What Remains Off-Limits
- Asking AI to chunk, group, or find similarities in new material. This is the processing that creates the schema.
- Asking AI why something is important. Importance is relational — you’re asking it to build the relational structure for you.
- AI-generated analogies for things you’re learning for the first time. You have no way to evaluate whether the analogy is accurate. If it’s wrong, you encode the wrong model and may never know.
- Asking AI to organize keywords by importance. Introduces framing bias and removes the decision that should be yours.

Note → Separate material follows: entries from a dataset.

Computed values

monoclinic C20H18FeO (space group P2_1) | r2SCAN+rVV10 | hole eff. mass (a direction) 38 m_e
Rb4ThMo4O16 (space group C2/c) | r2SCAN | hole effective mass along [010] 13 m_e | effective mass of holes at 2° to the c-axis 15 m_e
Ba2Ti4O9F2 (space group C2/m) | r2SCAN | hole effective mass along [010] 2.5 m_e | effective mass of holes at 18° to the c-axis 22 m_e | hole effective mass at 18° from the normal to the bc plane 25 m_e
orthorhombic SrCu2SnSe4 (space group I222) | r2SCAN+rVV10 | hole effective mass along [010] 0.29 m_e | hole eff. mass (c direction) 0.60 m_e | hole eff. mass (a direction) 0.85 m_e
orthorhombic AgAsS (space group Pnma) | r2SCAN | hole effective mass along [010] 0.11 m_e | hole eff. mass (c direction) 0.77 m_e | hole eff. mass (a direction) 1.1 m_e
SnVO4 (space group Cmmm) | r2SCAN+U | hole eff. mass (c direction) 1.1 m_e | hole effective mass along [010] 5.0 m_e | hole eff. mass (a direction) 5.6 m_e
FrSnAs (space group P63mc) | r2SCAN+rVV10 | m* of holes parallel to the (001) plane 0.47 m_e | hole eff. mass (c direction) 0.14 m_e
tetragonal ZnAs2 (space group I4_122) | r2SCAN | m* of holes parallel to the (001) plane 0.41 m_e | hole eff. mass (c direction) 0.18 m_e [observed: ZnAs2 (monoclinic, P21/c): hole mass = 2.45 m_e]
monoclinic C14H4Cl2N2O6 (space group P2_1/c) | r2SCAN+rVV10 | hole effective mass along [010] 3.5 m_e | m*h (8° off [10−1]) 20 m_e
tetragonal La2InO2 (space group I4/mmm) | r2SCAN | m* of holes parallel to the (001) plane 0.16 m_e | hole eff. mass (c direction) 2.3 m_e
AgPd2F5 (space group C2/m) | r2SCAN | hole eff. mass (c direction) 0.46 m_e | effective hole mass mh along the reciprocal axis a* 30 m_e
orthorhombic Na2TiGeS5 (space group Cmc2_1) | r2SCAN | hole eff. mass (a direction) 0.35 m_e | hole eff. mass (c direction) 3.8 m_e
orthorhombic Sr2MgSnS5 (space group Cmc2_1) | r2SCAN | hole eff. mass (a direction) 1.0 m_e | hole eff. mass (c direction) 2.5 m_e | hole effective mass along [010] 15 m_e
aragonite CaCO3 (space group Pnma) | r2SCAN | hole effective mass along [010] 1.1 m_e | hole eff. mass (c direction) 1.3 m_e | hole eff. mass (a direction) 25 m_e
AuSiAs (space group C2) | r2SCAN | effective mass of holes at 14° to the c-axis 0.097 m_e | hole effective mass along [010] 0.42 m_e | hole effective mass at 14° from the normal to the bc plane 1.9 m_e
Cs2PdBr4Cl2 (space group I4/mmm) | r2SCAN+rVV10 | m* of holes parallel to the (001) plane 0.81 m_e
orthorhombic TiVSe2I2 (space group Imm2) | r2SCAN+rVV10 | hole eff. mass (a direction) 3.0 m_e | hole effective mass along [010] 7.9 m_e
orthorhombic SrCaMnS3 (space group Pnma) | r2SCAN | hole eff. mass (c direction) 3.2 m_e | hole eff. mass (a direction) 5.6 m_e | hole effective mass along [010] 12 m_e
monoclinic NaLiTlF5 (space group C2/c) | r2SCAN | hole effective mass at 3° from the a axis 3.7 m_e | hole effective mass along [010] 18 m_e | hole effective mass at 3° from the normal to the ab plane 46 m_e
C12H24S4 (space group P21) | r2SCAN+rVV10 | hole effective mass along [010] 7.5 m_e | hole effective mass at 2° from the a axis 7.7 m_e
monoclinic MgMn2V4O12 (space group C2) | r2SCAN+U | hole effective mass at 15° from the normal to the ab plane 2.8 m_e | hole effective mass at 15° from the a axis 5.3 m_e
6H-perovskite Ba3LuRu2O9 | r2SCAN | m* of holes parallel to the (001) plane 3.3 m_e
RbTlPbO3 (space group P21/m) | r2SCAN | hole effective mass along [010] 1.0 m_e | hole eff. mass (a direction) 5.7 m_e | mh* (⊥ ab plane) 25 m_e
NaBiZn2F8 (space group Cmmm) | r2SCAN | hole eff. mass (a direction) 1.1 m_e | hole effective mass along [010] 3.0 m_e | hole eff. mass (c direction) 4.2 m_e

- Using AI for Kolbs-style reflective feedback. Too nuanced for reliable AI output. The skill of giving yourself useful self-feedback is more valuable to develop than getting fast AI feedback.
Source-Finding
For research contexts, AI over-indexes on high-citation, popular sources. It hallucinates citations for niche queries and cannot surface specific, recent, low-citation work that may be the most relevant. Domain-specific tools (such as Research Rabbit) consistently outperform AI for source discovery because they catalog your existing papers and surface adjacent work by similar authors through their own algorithm.
Open Questions
- How do you ensure your brain doesn’t fall back to passive learning modes when AI is available? The shortcut is always easier and always available. What habits, constraints, or structural rules make the higher-order mode the path of least resistance?
- How do you offset the lower-order pull and keep thinking at higher levels? If AI’s default effect is to downgrade the cognitive order, what techniques or disciplines counteract that drift during a session?
- How can AI actively enhance higher-order thinking rather than just avoid degrading it? The risks are well-defined. The more interesting question is whether AI can be used to push thinking upward — generating counter-arguments, stress-testing models, forcing territory the learner would not have explored alone.
- Where is the line between cognitive tool and cognitive crutch? Short-form video and social media show how tools optimized for ease can structurally degrade attention and depth over time — not in any single session, but across habitual use. The risk with AI is similar: normalizing lower cognitive demand until it becomes the baseline. How do you make sure it is always pulling toward higher levels rather than making lower ones feel sufficient?